Published: 10 February 2020, 12:45 | By: Till Bayer
When exams are drawing near or assignments are due, many students become anxious. There can be many reasons for the tension – one factor being that with exams, only the student’s performance on the day counts and the result is final. For the final grade, students’ learning processes and whether or not they were attentive and active in seminars are often irrelevant.
However, change is in sight. Digitisation is throwing up many creative ideas for ways in which universities, with the help of digital media, can move away from traditional but rigid forms of assessment. One such idea has been developed by the Romance languages scholar Diana Di Maria of Friedrich Schiller University, Jena. For her project ‘E-Portfolio as an assessment format to accompany the study programme’, 34-year-old Di Maria has won an award in the Thuringian competition ‘Innovation in digital university teaching’. The prize is accompanied by funding of 30,000 euros.

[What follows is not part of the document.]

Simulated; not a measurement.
{"series": "Adsorption of butyl compounds, BuX, on β-Si₃N₄(0001) with 6.0 NH₂ and 6.0 NH per nm²", "what_changes": "the head group X", "about": "These values are gathered from the members' own records, and the series may have further members that aren't given here. A pair of members is compared in the methods that have both. The methods disagree on it if two put it in opposite orders, each by more than any stated margin, and it's otherwise too close to tell if one is within that margin. Signs are counted likewise. A percentage is null where the mean size is within the margin. Agreement between methods doesn't show that they're right.", "quantities": [{"quantity": "adsorption energy, in eV", "methods_and_checks": ["Plane-wave PAW DFT, with one adsorbate in a periodic slab's cell. A learned potential proposed the poses, r²SCAN+rVV10 relaxed the best, and the other functionals took its lowest structure, which they relaxed again on metals and left as it was elsewhere, so another form may be lower in them. Each value is for the lowest structure found in which the adsorbate stays whole, counted from the clean slab and the free adsorbate, and is negative for binding. A member that reacted in every start has no such value, and is missing. Reactions weren't searched for and no barrier was calculated, so a member with no remark on a lower product may be only metastable too. Members can also differ in their cell, as each one's coverage shows, and unlike surfaces in their slab's thickness and in how fully they're ended."], "members": [{"member": "BuNH2", "note": "0.7 per nm²; no bond to the surface; its class is unchecked against measurements", "r²SCAN+rVV10": -0.52, "rev-vdW-DF2": -0.44, "RPBE-D3": -0.53, "HSE06-D3": -0.52, "ωB97M-V": -0.54}, {"member": "BuOH", "note": "0.7 per nm²; hydrogen-bonded; its class is unchecked against measurements", "r²SCAN+rVV10": -0.71, "rev-vdW-DF2": -0.62, "RPBE-D3": -0.71, "HSE06-D3": -0.69, "ωB97M-V": -0.71}, {"member": "BuSH", "note": "0.7 per nm²; no bond to the surface; its class is unchecked against measurements", "r²SCAN+rVV10": -0.52, "rev-vdW-DF2": -0.46, "RPBE-D3": -0.54, "HSE06-D3": -0.56, "ωB97M-V": -0.55}], "agreement": {"margin": 0.05, "all methods": {"on_each_member's_sign": {"agree": 3, "disagree": 0}, "on_each_pair's_order": {"agree": 2, "disagree": 0, "too_close_to_tell": 1}}, "rev-vdW-DF2 against r²SCAN+rVV10": {"on_each_member's_sign": {"agree": 3, "disagree": 0}, "on_each_pair's_order": {"agree": 2, "disagree": 0, "too_close_to_tell": 1}, "mean_difference": 0.0767, "mean_absolute_difference_as_percent_of_the_mean_size": 13.1, "mean_absolute_difference_in_changes_between_members_as_percent_of_their_mean_size": 15.8}, "RPBE-D3 against r²SCAN+rVV10": {"on_each_member's_sign": {"agree": 3, "disagree": 0}, "on_each_pair's_order": {"agree": 2, "disagree": 0, "too_close_to_tell": 1}, "mean_difference": -0.01, "mean_absolute_difference_as_percent_of_the_mean_size": 1.7, "mean_absolute_difference_in_changes_between_members_as_percent_of_their_mean_size": 10.5}, "HSE06-D3 against r²SCAN+rVV10": {"on_each_member's_sign": {"agree": 3, "disagree": 0}, "on_each_pair's_order": {"agree": 2, "disagree": 0, "too_close_to_tell": 1}, "mean_difference": -0.00667, "mean_absolute_difference_as_percent_of_the_mean_size": 3.4, "mean_absolute_difference_in_changes_between_members_as_percent_of_their_mean_size": 31.6}, "ωB97M-V against r²SCAN+rVV10": {"on_each_member's_sign": {"agree": 3, "disagree": 0}, "on_each_pair's_order": {"agree": 2, "disagree": 0, "too_close_to_tell": 1}, "mean_difference": -0.0167, "mean_absolute_difference_as_percent_of_the_mean_size": 2.9, "mean_absolute_difference_in_changes_between_members_as_percent_of_their_mean_size": 15.8}}}]}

“The E-Portfolio is a kind of online folder that students use throughout their course,” explains Di Maria. “In this folder, they collect their exam and other assessment results, as well as course materials, and they can also use it to discuss with lecturers and fellow students.” In her project, Di Maria will develop such an E-Portfolio for the planned interdisciplinary Master’s programme ‘Literary Translation’. Students will start by choosing a major subject from the many different language and literature options at the University of Jena, such as Slavonic Studies, Latin or Romance Languages. A supervisor from that subject will then be assigned to them. Through the E-Portfolio, the supervisor will have an overview of the student’s academic progress and will carry out assessments, which will be chosen in consultation between the supervisor and the student.
However, the E-Portfolio offers more than just the benefits of individual supervision. Students will be able to discuss translated texts, which they have uploaded to the portfolio, with lecturers and other students. The long-term archiving of texts will make it easier for students to build up their strengths and improve weaker areas. In addition, through the E-Portfolio – accessible at any time and from anywhere – they will be able to keep in contact with translation experts who come to the University for workshops over several days. Last but not least, the digital facility will include a function that students can use to collect together their outstanding texts and assessment results to create a profile. In this way, all their documents will be virtually a click away, so that they can easily apply for grants, internships or their first job following graduation.
Diana Di Maria developed the idea for the E-Portfolio during a number of professional training courses at Jena University’s “LehreLernen” (Learn to Teach) service centre. With the funding provided by the Thuringian Ministry for Economic Affairs, Science and Digital Society, and the Stifterverband (joint German industry initiative for promoting science and higher education), she will soon be able to make her idea a reality. From March, she wants to test, in selected lectures and seminars, which software is most appropriate for the E-Portfolio and how it can best be integrated as an aid into the study plan. Afterwards, she wants to train the teaching staff how to use the software and she will write a manual, to be complemented by video tutorials.
“After the training phase, all teaching staff in the new study programme should be familiar with the E-Portfolio and be able to answer questions from students,” says Di Maria. “If the project is a success, it could even be extended to other Master’s programmes at the University of Jena.”